Wildly and Intuitively
What makes summer feel like summer to you?
This week I’m also revisiting old notebooks, which tend to be a combination of diary entries, reading notes, and the early drafts of essays, talks and poems. I’m always on alert for usable nuggets and other forgotten material.
If you ever fear that your life has no rhyme or shape or direction, I suggest you try revisiting your notebooks, too. You will likely see, as I am seeing so clearly, that one’s obsessions and impulses and priorities remain uncannily consistent throughout a life, even in times when one feels wayward and off-course. I felt all those things 13 years ago (and more recently, too!) and yet I can draw a clear line between the books I was reading, notes I made, and what I was thinking about back then, and what I’m doing today. It’s all connected, as they say.
Stray notes, fragments, nuggets:
Threshold: brink, dawn, doorstep, doorway, entrance, edge, gate, inception, origin, outset, sill, point of departure, verge, vestibule.
Ingress: portal, way, inlet, lobby, access, adit, foyer, gate, ingression, eve.
~
“My earliest poems were derived directly from my journal work. I would write wildly and intuitively in my journal to rev up to the higher frequency of a poem.” Joy Harjo in The Poet’s Notebook: Excerpts from the Notebooks of 26 American Poets
~
Singe: blacken, blaze, brown, cauterize, char, cook, flame, ignite, incinerate, parch, scald, scorch, sear, toast, torch, enkindle, flame, flare, flash, glow, heat, ignite, roast.
~
“Poetry persists as a result of our doubts, not in spite of them. Poetry is an act of faith rather than assertion of knowledge.” Brit Washburn, “In Praise of Perseverance”
~
Come the bees now clinging to flowered curtains.”
Deborah Diggs
~
Sometimes I pause,
there where the air is cooler, and imagine
this is how my ghost will see the world . . .”
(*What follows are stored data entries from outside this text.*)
{"formula": "Al2B5", "sg": "P-3m1, no. 164", "xc": "DFT-r2SCAN", "calculated band gap [eV]": 0.00}
{"formula": "LiPb3MnTa4S9", "sg": "R3m", "xc": "r2SCAN+rVV10", "density [g/cm³]": 7.82, "cohesive energy [eV/atom]": 5.30, "states at Fermi level [per eV per atom]": 0.19}
{"formula": "Cu2TiO4F2", "sg": "C2/c, no. 15", "case": "non-spin-polarized", "xc": "DFT-r2SCAN", "calculated least direct gap [eV]": 0.23}
{"formula": "TiVRu4Ge2", "sg": "R-3m, no. 166", "xc": "DFT-r2SCAN", "net magnetic moment [μB/atom]": 0.00}
{"formula": "VCr3Mn", "sg": "Cmmm, no. 65", "case": "(100) surface", "xc": "DFT-r2SCAN", "surface energy [J/m2]": 2.43}
{"formula": "La2Rh3C2", "sg": "P1, no. 1", "case": "non-spin-polarized", "xc": "DFT-r2SCAN", "volume [Å³/atom]": 17.0}
{"formula": "HfSbPS6", "sg": "P-1, no. 2", "xc": "r2SCAN+rVV10", "volume [Å³/atom]": 24.0}
{"formula": "KAl23O34", "sg": "Amm2, no. 38", "xc": "DFT-HSE06", "volume [Å³/atom]": 10.1}
{"formula": "I-copper tungsten selenide", "xc": "r2SCAN+rVV10", "volume [Å³/atom]": 23.5}
{"formula": "Mg2(SO4)S", "sg": "I41/amd, no. 141", "xc": "r2SCAN+rVV10", "net magnetic moment [μB/atom]": 0.00}
{"formula": "Mn7OsIr2Ga2", "sg": "I-4m2, no. 119", "xc": "DFT-r2SCAN", "magnetisation μ0M in r2SCAN [T]": 0.25, "self-consistent anisotropy field in r2SCAN [T]": 120.6, "self-consistent bound on the energy product in r2SCAN [kJ/m³]": 12, "self-consistent magnetic hardness κ in r2SCAN": 15.59}
{"formula": "Nb4Cr2FeBe6", "sg": "R-3m", "xc": "DFT-r2SCAN", "shear modulus [GPa]": 92, "Young's modulus [GPa]": 226}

Nick Bozanic, “Departures”
~
Each time,
the found world surprises
that is its nature.”
Jane Hirshfield
~
It must have been February, or March.
And then August
gleaming.
*
The poem was a space, a conduit, a way to enact the feelings our brief conversation evoked. It stoked further feeling.
~
The poem says things that are hard to say in the harsh light of day.
~
“An interesting plainness is the most difficult and precious to achieve.” Mies Van Der Rohe
~
I could go on but it may mean more to you to take a little time to look at your notebook, in case there's the seed of something in there.